### Brief
Reproduce exactly, and only, the lines running from the start of the entries below to the line containing "With DFT-HSE06, we obtain for FeGe2SbO8".

· · · · · · ·

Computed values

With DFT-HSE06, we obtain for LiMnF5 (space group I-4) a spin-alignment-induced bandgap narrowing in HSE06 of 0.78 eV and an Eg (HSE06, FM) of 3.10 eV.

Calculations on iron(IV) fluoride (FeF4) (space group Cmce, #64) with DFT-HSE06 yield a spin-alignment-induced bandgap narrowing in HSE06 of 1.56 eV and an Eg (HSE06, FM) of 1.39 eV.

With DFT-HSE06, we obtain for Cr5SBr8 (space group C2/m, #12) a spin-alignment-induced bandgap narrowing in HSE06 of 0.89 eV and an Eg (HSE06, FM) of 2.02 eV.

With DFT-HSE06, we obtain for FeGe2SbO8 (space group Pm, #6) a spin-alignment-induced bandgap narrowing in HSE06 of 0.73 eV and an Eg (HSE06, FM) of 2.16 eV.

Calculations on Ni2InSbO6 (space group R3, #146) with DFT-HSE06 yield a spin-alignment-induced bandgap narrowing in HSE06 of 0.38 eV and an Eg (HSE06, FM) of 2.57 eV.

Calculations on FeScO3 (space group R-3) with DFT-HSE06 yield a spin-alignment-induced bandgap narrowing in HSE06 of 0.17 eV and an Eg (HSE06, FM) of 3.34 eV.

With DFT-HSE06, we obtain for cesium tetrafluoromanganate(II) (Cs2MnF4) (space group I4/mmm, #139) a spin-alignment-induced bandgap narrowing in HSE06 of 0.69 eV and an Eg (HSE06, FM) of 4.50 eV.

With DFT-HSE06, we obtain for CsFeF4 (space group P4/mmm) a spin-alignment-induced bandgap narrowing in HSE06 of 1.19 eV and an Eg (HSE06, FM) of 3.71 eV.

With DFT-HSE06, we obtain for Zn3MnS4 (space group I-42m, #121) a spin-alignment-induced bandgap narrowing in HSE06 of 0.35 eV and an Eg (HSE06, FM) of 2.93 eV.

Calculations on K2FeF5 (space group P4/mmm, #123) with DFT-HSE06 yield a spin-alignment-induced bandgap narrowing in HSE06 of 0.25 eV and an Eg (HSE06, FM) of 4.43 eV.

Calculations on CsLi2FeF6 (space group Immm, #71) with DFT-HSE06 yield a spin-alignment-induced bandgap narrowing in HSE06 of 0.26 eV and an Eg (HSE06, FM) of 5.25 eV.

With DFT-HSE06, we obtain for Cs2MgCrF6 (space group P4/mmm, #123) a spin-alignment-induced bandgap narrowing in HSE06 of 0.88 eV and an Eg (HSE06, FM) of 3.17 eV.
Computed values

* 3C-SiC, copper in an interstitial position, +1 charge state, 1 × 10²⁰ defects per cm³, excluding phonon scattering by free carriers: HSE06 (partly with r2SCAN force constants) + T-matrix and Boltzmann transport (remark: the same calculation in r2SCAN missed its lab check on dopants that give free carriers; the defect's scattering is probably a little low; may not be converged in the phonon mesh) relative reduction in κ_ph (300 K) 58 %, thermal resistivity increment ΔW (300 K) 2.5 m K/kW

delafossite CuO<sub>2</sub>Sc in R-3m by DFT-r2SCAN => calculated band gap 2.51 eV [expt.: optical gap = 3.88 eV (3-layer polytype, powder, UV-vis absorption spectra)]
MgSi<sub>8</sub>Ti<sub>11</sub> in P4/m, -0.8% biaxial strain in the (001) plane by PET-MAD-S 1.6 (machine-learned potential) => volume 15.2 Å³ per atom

· · · · · · ·

### Written solution
Computed values

With DFT-HSE06, we obtain for LiMnF5 (space group I-4) a spin-alignment-induced bandgap narrowing in HSE06 of 0.78 eV and an Eg (HSE06, FM) of 3.10 eV.

Calculations on iron(IV) fluoride (FeF4) (space group Cmce, #64) with DFT-HSE06 yield a spin-alignment-induced bandgap narrowing in HSE06 of 1.56 eV and an Eg (HSE06, FM) of 1.39 eV.

With DFT-HSE06, we obtain for Cr5SBr8 (space group C2/m, #12) a spin-alignment-induced bandgap narrowing in HSE06 of 0.89 eV and an Eg (HSE06, FM) of 2.02 eV.

With DFT-HSE06, we obtain for FeGe2SbO8 (space group Pm, #6) a spin-alignment-induced bandgap narrowing in HSE06 of 0.73 eV and an Eg (HSE06, FM) of 2.16 eV.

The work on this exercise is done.